_YOUR INSTRUCTIONS_. According to the text about Cezanne, what was the name of the family estate to which he retreated in his old age?

── PASSAGE TO READ

Heroic Doubt: Cezanne and The Modern Eye

Open any general survey of the art of the twentieth century and you’ll find him right there at the beginning. The Jesse at the root of the modernist tree, it all comes back to Cezanne. Without him there’s no cubism, there’s no fauvism, then there’s no expressionism or futurism. For Picasso, Cezanne was a “mother hovering over” his work, for Matisse he was “father to us all”. Having been posthumously made both matriarch and patriarch of all modern art, it has become hard to understand Cezanne in his own terms, to strip away the retrospective epitaphs and mythos in order to discover the old man in the big Provencal house who painted only for himself. The Cezanne of those hesitant, sketchy, sun baked landscapes and quietly rotting still lives, so unassuming, yet so revolutionary.

Paul Cezanne, The Brook, 1900


Born and dying in Aix-en-Provence, only leaving for brief stints in Paris in the 1860s and 70s, in his old age Cezanne retreated to his family estate on the edge of the city, the Jas de Bouffan. This comfortable lifestyle was thanks to his father’s career as a successful provincial banker, and other than an initial encouragement for his son to become a lawyer, Cezanne senior supported his son’s artistic pursuits and left him a healthy inheritance, on which he would relay for the rest of his life. This financial cushion gave him freedom from the whims of the art market and allowed him to experiment and explore in his work however he desired.

────
── INFORMATION SUPPLIED

Surrogate-model predictions for materials that may not exist

Sc2SrRh9 (space group R-3m) was studied in ML-DFT-r2SCAN, where its Re εr at 633 nm wavelength equals -13.7.
a Hf5Ge3 contact to β-Ga2O3(100) was studied in ML-r²SCAN with HSE06 band edges (remark: this method failed a lab check), where its barrier height ΦBp equals 4.08 eV.
Li4Te3Pt (space group Pc) (at 300 K) was studied in ML-DFT-r2SCAN, where its thermal-conductivity-weighted median phonon group velocity equals 1.41 km/s.
BaRuS3 (space group Cmcm) was studied in ML-DFT-r2SCAN, where its density of electronic states at εF equals 0.289 per eV per atom.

Task: estimate the ML-r2SCAN meta-GGA result for the (0001) surface of CaPdWO6 (P312) (from the bulk band edges).
Answer: E<sub>vac</sub> − E<sub>VBM</sub> 5.38 eV

Task: estimate the ML-HSE06 hybrid DFT result for the (100) surface plane of NiAg<sub>2</sub>Sr<sub>2</sub>O<sub>2</sub>Te<sub>2</sub> (I4/mmm, No. 139) (from the bulk band edges).
Answer: E<sub>vac</sub> − E<sub>VBM</sub> 4.65 eV

Q: What does ML-r2SCAN meta-GGA give for the (11-1) BaPtAu<sub>2</sub>O<sub>4</sub> surface (P2/m) (from the bulk band edges)?
A: The E<sub>vac</sub> − E<sub>VBM</sub> is 4.43 eV.

Task: estimate the ML-HSE06 hybrid DFT result for the (1110) surface plane of ordered Mg<sub>0.8</sub>Zn<sub>0.2</sub>Se (I-4m2, No. 119) (from the bulk band edges).
Answer: E<sub>vac</sub> − E<sub>VBM</sub> 6.68 eV

Q: What does ML-r2SCAN meta-GGA give for the (001) surface of Mn8In8Co7NiO48 (P21/m) (from the bulk band edges)?
A: The E<sub>vac</sub> − E<sub>VBM</sub> is 6.96 eV.

Q: What does ML-r2SCAN meta-GGA give for the (011) surface plane of Sc<sub>2</sub>PbO<sub>6</sub> (Fddd, No. 70) (from the bulk band edges)?
A: The E<sub>vac</sub> − E<sub>VBM</sub> is 6.85 eV.

Q: What does ML-r2SCAN+rVV10 give for the (001) surface plane of Y<sub>7</sub>BiTe<sub>12</sub> (C2/m, No. 12) (from the bulk band edges)?
A: The E<sub>vac</sub> − E<sub>VBM</sub> is 5.13 eV.

Task: estimate the ML-r2SCAN meta-GGA result for the (110) surface plane of MnHgGe<sub>2</sub>Te<sub>2</sub>O<sub>12</sub> (Ima2, No. 46) (from the bulk band edges).
Answer: E<sub>vac</sub> − E<sub>VBM</sub> 6.69 eV

Task: estimate the ML-r2SCAN meta-GGA result for the (001) surface plane of SnIn<sub>2</sub>O<sub>5</sub> (Cc, No. 9) (from the bulk band edges).
Answer: E<sub>vac</sub> − E<sub>VBM</sub> 7.17 eV

Task: estimate the ML-r2SCAN meta-GGA result for the (110) surface of CdNb2O6 (P42/mnm) (from the bulk band edges).
Answer: E<sub>vac</sub> − E<sub>VBM</sub> 7.43 eV

Q: What does ML-r2SCAN+U give for the (10-1) surface of MgP4O10 (P-1) (from the bulk band edges)?
A: The E<sub>vac</sub> − E<sub>VBM</sub> is 7.79 eV.

Task: estimate the ML-HSE06 hybrid DFT result for the (100) surface plane of Mo<sub>4</sub>La<sub>2</sub>O<sub>15</sub> (P2<sub>1</sub>/c, No. 14) (from the bulk band edges).
Answer: E<sub>vac</sub> − E<sub>VBM</sub> 9.05 eV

────

_OUTPUT_. The Jas de Bouffan